I am not disciplined enough to do all of these steps (although I am intrigued by a vision board, and I'm heading to pinterest next for all the tips...) yet I do have a word that keeps coming to mind. Two years ago it was "rehearse". I needed to repeat what I knew to be true until it became the soundtrack playing in the background of my daily thoughts and actions. Last year, it was "rehearse" again because I was apparently terrible at it and kept going back to the old, grumpy, sinful, critical soundtrack. This year it's--you guessed it--it is rehearse again. I have to work hard every day to train my mind to choose the words of God; some days I succeed, other days I fail.
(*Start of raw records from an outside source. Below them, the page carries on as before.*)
Q: What does ML-DFT (r2SCAN) give for a neutral vacant ruthenium site (Va_Ru) in PaRu2In (Fm-3m, #225) (under ruthenium-rich conditions)?
A: The defect formation energy is 0.24 eV.

Task: estimate the ML-DFT (r2SCAN) result for a neutral vacant nitrogen site (Va_N) in Ca5Ge2N6 (C2/m, #12) (under nitrogen-rich conditions).
Answer: defect formation energy 2.01 eV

Machine-learning estimates for materials that may not exist (not calculations):

Within ML-r2SCAN meta-GGA, the (0001) surface of RbMnF3 (space group P63/mmc) is found to have an ionization potential of 3.98 eV.
Within ML-r2SCAN with HSE06 band edges, a Mg atom occupying an Y lattice site (Mg(Y)) in YSF (space group P4/nmm) (remark: further charges may be stable) is found to have a transition level above valence band (0/-1) of 0.41 eV.
A (103)-oriented surface of CsTlSeO4 (space group I-4) was studied in ML-r2SCAN+rVV10, where its ionization potential equals 6.18 eV.
Within ML-r2SCAN+rVV10, a (114)-oriented surface of Zn7In5Ga15S34 (space group I41md) is found to have a surface energy of 0.59 J/m².
ZrTaAlCo (space group Pm) was studied in ML-r2SCAN meta-GGA, where its bulk modulus equals 151 GPa.
R-3c Al2O3(0001) on Fm-3m Cs2ZrCl6(111) was studied in ML-r2SCAN+rVV10 (remark: this method failed a lab check), where its work of separation equals 0.47 J/m².
Within ML-r2SCAN with HSE06 band edges, a P-on-Mg antisite (P(Mg)) in MgP2O6 (space group Pbcn) (remark: further charges may be stable) is found to have a transition level above valence band (0/-1) of 5.64 eV.
Within ML-HSE06 hybrid DFT, Mn2HfWO8 (space group Cmmm) is found to have an estimated band gap of 2.41 eV.
Within ML-r2SCAN meta-GGA, Pd5AuH2 (space group P-3m1) is found to have an estimated band gap of 0.00 eV.
Within ML-DFT (PBEsol), TaV8Ge2B4 (space group Immm) is found to have a resistivity at 300 K of 35.9 μΩ cm.
Within ML-r2SCAN+rVV10, amorphous In0.53Ba0.47O1.265 (remark: a learned potential made the glass) is found to have a density of 6.04 g/cm³.
Within ML-r2SCAN meta-GGA, amorphous Co0.67Ga0.11Ge0.22 (remark: a learned potential made the glass) is found to have a density of 8.59 g/cm³.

According to an ML model of a dielectric-dependent hybrid with spin–orbit coupling, a β-Al0.5In0.5GaO3/β-Y2O3 heterostructure (substrate: β-Al0.25In0.25Ga1.5O3(010)) (remark: this method failed a lab check) has a conduction band offset of β-Y2O3 with respect to β-Al0.5In0.5GaO3 of 2.0 eV.

At the ML-r2SCAN+rVV10 level, In3P2Ir2Se5 (space group P1) shows an electron band mass of 0.9 m_e.

At the ML-r2SCAN+U+rVV10 level, CoCdKCl5 (space group No. 15) shows an electron band mass of 8 m_e.

According to ML-r2SCAN, Zr5Ti5CuAs6Rh (11-20) (space group No. 156) has an electron work function of 3.9 eV.

At the ML-r2SCAN+rVV10 level, a NaI(110) [Fm-3m]/ZrO2(111) [Fm-3m] junction (remark: this method failed a lab check) shows an interfacial work of separation of 0.4 J/m^2.

According to ML-r2SCAN, amorphous Fe67Au18B5Cr10 (remark: a learned potential made the glass) has an energy of formation ΔEf of 0.2 eV atom⁻¹.

At the ML-r2SCAN level, Al5Sb3O3 (301) (space group No. 8) shows a surface energy per unit area of 0.5 J/m^2.

According to ML-r2SCAN, Ni6Eu3Si2 (space group No. 229) has a G-modulus of 54 GPa.

According to ML-r2SCAN+rVV10, Bi3PbTe2 (space group No. 164) has a G-modulus of 18 GPa.

According to ML-HSE06 with spin–orbit coupling, an In0.75Al0.25P0.9375Sb0.0625/In0.0625Al0.0625Ga0.875As heterostructure (substrate: GaAs(110)) (remark: this method failed a lab check) has a valence band offset of In0.75Al0.25P0.9375Sb0.0625 with respect to In0.0625Al0.0625Ga0.875As of -0.2 eV.

According to ML-r2SCAN, amorphous Y57Fe34Si9 oxide (remark: a learned potential made the glass) has a static dielectric constant ε0 of 17.

According to ML-r2SCAN+U, Mg and S on each other's sites in TaMg2Gd2S3O13 (space group No. 186) (charge: 0) has an antisite pair formation energy (nearby sites) of 2.8 eV.

According to ML-r2SCAN, VBeNaO4 (100) (space group No. 95) (from the bulk band edges) has an ionisation energy of 7.3 eV.

At the ML-r2SCAN level, La3Mg3Sc3Co5Ru6 (space group P3m1) shows an estimated band gap of 0.0 eV.

At the ML-r2SCAN level, BiZn5Rh6 (space group No. 157) shows an incompressibility of 180 GPa.

According to ML-r2SCAN, CrNbP (space group No. 62) has an estimated band gap of 0.0 eV.

At the ML-HSE06 level, RhFe3Ni2O8 (space group No. 1) shows an estimated band gap of 2.5 eV.

According to ML-HSE06, v_Se in SnSe3 (space group No. 148) (remark: further charges may be stable) has an ε(1+/0) − Ev of 0.6 eV.

At the ML-r2SCAN level, v_Rh⁰ in Pd2RhSc (space group No. 123) (Rh-rich regime) shows an E_form of 1.3 eV.

At the ML-r2SCAN level, the (001) surface of Ir5Ta9O30 (space group C2) shows an ionisation energy of 5.7 eV.

At the ML-r2SCAN with hybrid band edges level, amorphous Zn0.6Ho0.4O1.2 on GaN (remark: a learned potential made the glass; this method failed a lab check; 4f levels left out) shows a CBO (Zn0.6Ho0.4O1.2 minus GaN) of 0.1 eV.

According to ML-RPBE, Pt7Pd (112) (space group No. 139) has a CO adsorption energy (RPBE) of -1.7 eV.

At the ML-HSE06 level, the (010) surface of CaInGaS4 (space group Cmcm) (from the bulk band edges) shows an ionisation energy of 7.4 eV.

According to ML-r2SCAN, crystalline Hf3VN4 on amorphous HfO2 (remark: a learned potential made the glass; this method failed a lab check) has a WF_eff of 3.6 eV.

At the ML-r²SCAN level, Ca$_{3}$Ga$_{6}$O$_{14}$Sr$_{2}$ (P-1) shows a heat of formation of -2.59 eV/atom.
At the ML-HSE06 level, a (011)-oriented AgLi$_{3}$Se$_{2}$ surface (Ibam) (from the bulk band edges) shows an ionization potential (IP) of 5.06 eV.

The Bible is full of "re" words. Repent, resurrection, rejoice, remembrance, return, reconciliation, regret, redemption. Re is a prefix meaning "again". I went down a rabbit hole of etymology--Greek, French, Old English, Latin. Some of these words are nearly impossible in English to separate from the prefix. (For example, we can't imagine ever saying "Joice again" for rejoice, but the original word would mean find joy again and again.)
My word "rehearse" comes from the root word "harrow", which means to turn over the soil. So rehearse would be to turn over again and again. We see that in rehearsing for a speech or a play or a wedding...We turn the words over and over, again and again, to become so familiar with them that we can speak them as naturally as our own thoughts. When I am not faithful to rehearse, I am filled with regret. I mean seriously, how hard is it??? Just find the good word of God and let it play in your mind. As a third year tryer and failer, it's hard. I stumble, I mumble, I say a lot of "ummmms", because I'm not prepared!!! The failure leads to regret. Regret has an etymology of weep, so weep again and again. 100% BEEN THERE. But God redeems my failure. He redeems my regret. He buys it back, again and again. Jesus, our Redeemer, bought us back in salvation, and He buys back our daily failures in sanctification. When we put our regret in His hands, it's safely paid for and forgiven.
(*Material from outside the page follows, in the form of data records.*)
ML-r2SCAN+SOC gives HS₂Zn (Pnma) a valence-band spin splitting of 0.00 meV.

ML-DFT-r2SCAN predicts that Ba₂Ga₆RhRu (Fm3̄m) has an interband contribution to ε2 at 5 eV of 7.67.

ML-r2SCAN+rVV10 shifted to the HSE06 gap gives BaDy₂Te₄ (Pnma) a limiting efficiency of a 0.5-micrometre-thick solar cell based on the direct absorption spectrum of 14.4 %.

ML-DFT-r2SCAN gives Pt2ZrNi (Fm-3m) a stiffness matrix element C11 of 249 GPa.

Approximate values from a learned model for known or invented materials (not first-principles results):

LaCuGe (P6₃/mmc), neutral La vacancy (V_La), La-rich by ML-r2SCAN meta-GGA => defect formation energy 4.2 eV
AgFe(SeO3)2 (R-3), neutral Se vacancy, Se-rich by ML-r²SCAN+U => defect formation energy 4.4 eV
Nb₃Si₄ (R3̄), neutral Si vacancy (V_Si), Si-rich by ML-r2SCAN meta-GGA => defect formation energy 1.1 eV
RbNbTeO₆ (Imma), neutral O vacancy (V_O), O-rich by ML-DFT (PBEsol) => defect formation energy 2.2 eV
Hf15Zr2N10 (C2/m), neutral N vacancy, N-rich by ML-r2SCAN meta-GGA => defect formation energy 3.7 eV
Hf₅V₅O₁₄ (C2/m), neutral O vacancy (Vac_O), O-rich by ML-r²SCAN+U => defect formation energy 6.1 eV
Sr₂PrSbO₆ (P2₁/c), neutral O vacancy (V_O), O-rich by ML-HSE06 hybrid DFT => defect formation energy 4.6 eV
Ca₂SnO₄ (P4₁22), neutral O vacancy (V_O), O-rich by ML-r2SCAN meta-GGA => defect formation energy 4.9 eV
CaBi2O4 (Pnma), neutral Bi vacancy, Bi-rich by ML-r2SCAN meta-GGA => defect formation energy 4.4 eV
Mn₅CP₂ (Pmna), neutral C vacancy (V_C), C-rich by ML-r2SCAN meta-GGA => defect formation energy 0.6 eV
Li₂SrSe₂ (P3̄m1), neutral Se vacancy (V_Se), Se-rich by ML-r2SCAN meta-GGA => defect formation energy 5.1 eV
Ba₂GaTe₂S (Cc), neutral Ba vacancy (V_Ba), Ba-rich by ML-r2SCAN meta-GGA => defect formation energy 4.9 eV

According to ML-DFT (r2SCAN), Sr2ZnPoO6 (space group No. 12) has a CBM effective mass of 0.4 m₀. According to ML-r2SCAN+rVV10, the cesium rubidium magnesium bromide CsRbMgBr4 (space group No. 11) has a CBM effective mass of 0.4 m₀. According to ML-r2SCAN+rVV10, Cs12Mn4VCl24 (space group Fmm2) has a CBM effective mass of 14 m₀. At the ML-r2SCAN+rVV10 level, the beryllium aluminum indium arsenide Be3Al2InAs9 (space group No. 9) shows a CBM effective mass of 0.5 m₀. At the ML-r2SCAN+rVV10 level, C9H10SbF3N3P (space group No. 4) shows a CBM effective mass of 4 m₀. At the ML-r2SCAN+rVV10, without spin-orbit coupling, over all directions level, Sc2(SO3)2(SO4) (space group No. 14) shows a CBM effective mass of 7 m₀. At the ML-r2SCAN+U level, the magnesium strontium oxide Mg3Sr5O8 (space group No. 166) shows a CBM effective mass of 0.5 m₀. According to ML-r2SCAN+rVV10, the thallium cerium lanthanum sulfide Tl4Ce3LaS8 (space group No. 166) has a CBM effective mass of 9 m₀. At the ML-r2SCAN+U level, Zn2CrTaO6 (space group P1) shows a CBM effective mass of 1.4 m₀. At the ML-r2SCAN+rVV10 level, CsVH2Cl8 (space group No. 2) shows a CBM effective mass of 6 m₀. At the ML-r2SCAN+U level, CsCo11O16 (space group P2/m) shows a CBM effective mass of 5 m₀. According to ML-DFT (r2SCAN), Ba2Sr3PuP2PdO14 (space group No. 15) has a CBM effective mass of 19 m₀. At the ML-DFT (r2SCAN) level, SrMg2ZnF8 (space group Cmmm) shows a CBM effective mass of 0.6 m₀. At the ML-HSE06 with spin-orbit coupling where it matters, over all directions level, KPO2NH (space group No. 148) shows a CBM effective mass of 0.5 m₀. At the ML-DFT (r2SCAN) level, Te2SO4F6 (space group No. 19) shows a CBM effective mass of 5 m₀. According to ML-r2SCAN+rVV10, C12H14FeN4O5Se2 (space group P-1) has a CBM effective mass of 5 m₀.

Over the course of the rest of the year, I am going to intentionally look for times in the Bible that God took regret and reversed it. He turned the curse to a blessing. Again and Again. I don't want to live with regret. I don't think you want to live with regret. I know God doesn't want us to live with regret. Let's encourage each other by testifying to His redemption!!
"Let the redeemed of the LORD proclaim that He has redeemed them from the power of the enemy."